Sociology major Megan Ball Neel completes degree, awarded UH Law Center scholarship

Student: Megan Ball Neel

Three years ago, Megan Ball Neel was a divorced, single mother suddenly unemployed when the company she worked for closed.

Today, she is a newlywed and a Spring 2013 graduate with a bachelor’s of arts in sociology and a scholarship to attend the UH Law Center next fall.

The turnaround in her life circumstances has been a challenging journey that includes uprooting herself and her family from her hometown of Baton Rouge, La. after Hurricane Katrina. The ability of natural disasters and economic slowdowns to throw her plans off course taught Mrs. Neel how to expect the unexpected.

But she was completely unprepared for the unexpected to arrive as good news – a scholarship she didn’t know existed.

“I was surprised when I was contacted about being awarded the scholarship,” said Neel. “This was one of very few scholarship opportunities, and it can be renewed annually if I remain in the top 70% of the class.”

All applicants accepted to the UH Law Center are automatically placed into consideration for a Dean’s Scholarship. No action is required by the student.

These merit-based scholarships vary in number and amount. For Mrs. Neel, the award will cover about one-third of the cost of her law school education.

It’s another twist in a life journey filled with highs and lows.

Neel was juggling a lot when she was living in Baton Rouge. She was married with kids, working various jobs to make ends meet and attending community college.
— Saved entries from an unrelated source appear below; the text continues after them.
Relaxed point defects in Co6Si2B (P-62m)

Each is one defect in a periodic cell, named by the atoms that it adds and removes. Nearby atoms may have rearranged, and its site needn't be the most stable one. Unless it was free, the lattice is the bulk crystal's, which may come from another functional.

P in place of one B atom (B11Co72PSi24, net moment 1.5 μB), relaxed in r2SCAN:
108
Lattice="-3.0642 5.3074 -8.1163 0 0 16.2327 9.4402 5.4503 0" pbc="T T T"
Co 2.434 6.684 -5.419
Co -1.493 5.296 -5.298
Co 5.6 9.392 -5.298
Co -1.81 3.135 -4.039
B -3.049 5.281 -4.007
Co 0.798 5.42 -4.048
Co 4.347 7.47 -4.048
Si 0.089 3.638 -2.706
Co 2.445 4.059 -2.705
Co -1.535 5.305 -2.69
Co 4.702 5.363 -2.705
Co 2.434 6.685 -2.694
Si 6.246 7.192 -2.706
Co 5.613 9.432 -2.69
Co 1.204 2.124 -1.375
Co -1.844 3.194 -1.362
Co 6.999 5.47 -1.375
B -3.053 5.288 -1.341
Co 0.783 5.405 -1.345
B 3.202 5.354 -1.346
Co 4.368 7.474 -1.345
Co -0.788 1.365 -0.132
Si 3.065 1.817 0
Si 0.084 3.628 -0.006
Si 6.334 3.705 0
Co 2.44 4.054 0.004
Co -1.541 5.302 0.006
Co 4.709 5.364 0.004
Co 2.434 6.684 0.01
Si 6.256 7.192 -0.006
Co 5.619 9.436 0.006
P 0 0.001 1.353
Co 1.166 2.094 1.353
Co -1.819 3.15 1.353
Co 4.437 3.216 1.353
B -3.047 5.278 1.353
Co 0.778 5.404 1.353
B 3.204 5.352 1.353
Co 7.044 5.487 1.353
Co 4.372 7.478 1.353
Si 3.065 1.817 2.705
Si 0.084 3.628 2.711
Si 6.334 3.705 2.705
Co 2.44 4.054 2.701
Co -1.541 5.302 2.699
Co 4.709 5.364 2.701
Co 2.434 6.684 2.695
Si 6.256 7.192 2.711
Co 5.619 9.436 2.699
Co -0.788 1.365 2.838
B -3.053 5.288 4.046
Co 1.204 2.124 4.081
Co -1.844 3.194 4.068
Co 4.438 3.214 4.059
Co 0.783 5.405 4.051
B 3.202 5.354 4.051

Hurricane Katrina hit the Gulf Coast in 2005 and forced residents of New Orleans and other heavily-damaged towns to move to higher land.

“My husband and I moved with our children to Houston after Hurricane Katrina,” said Neel. “At the time, my husband worked for a company that was based in New Orleans, and he needed to find a new job.”

After moving, Neel could not afford to continue her education. She had out-of-state resident status and the cost of community college tuition at those rates was too high. So she postponed college.

 Her plans to go back to school were delayed further when she and her husband divorced in 2008. But she didn’t let the change in her marital status stop her from pursuing her education for long.

“By 2009, I was a single mom with two kids, working full time, and attending San Jacinto Community College full time,” Neel said. “I managed to maintain a 3.0 grade point average. It was a very stressful time.”

Things got worse. In June 2010, the company that she worked for shut its doors, leaving Neel unemployed. She turned that misfortune into her motivation.

“I decided at that time to just finish my education,” said Neel. “With my mom’s help, scholarships, and grants I was able to continue going to school.”

She enrolled at University of Houston – Clear Lake and majored in social work. But, after about a year, she transferred to the flagship campus of the UH System and changed her major to sociology and added a minor in political science.

“I wasn’t passionate about social work,” said Neel. “It’s a great field, but not for me. I wanted to have a career where I could help people. I also wanted to be able to financially support my kids and help them prepare for their future.”

The first step in helping her own children was the college transfer. The courses at the main campus were offered during the hours her kids were in school.

Armed with a new focus at a new school, Neel balanced motherhood, schoolwork, and a relationship with a new man as she pursued her degree.

 “UH faculty and staff are so dedicated and engaged with the students,” said Neel. “I was able to bounce ideas off of my instructors, and they often suggested books for me to read based on my interests. As a result, I believe I learned more.”

“Megan is one of the most memorable students I've had in a long time,” said Dr. Shayne Lee, Associate Professor of Sociology. “Her trenchant comments in class always brought energy and fresh perspective to our discussions.”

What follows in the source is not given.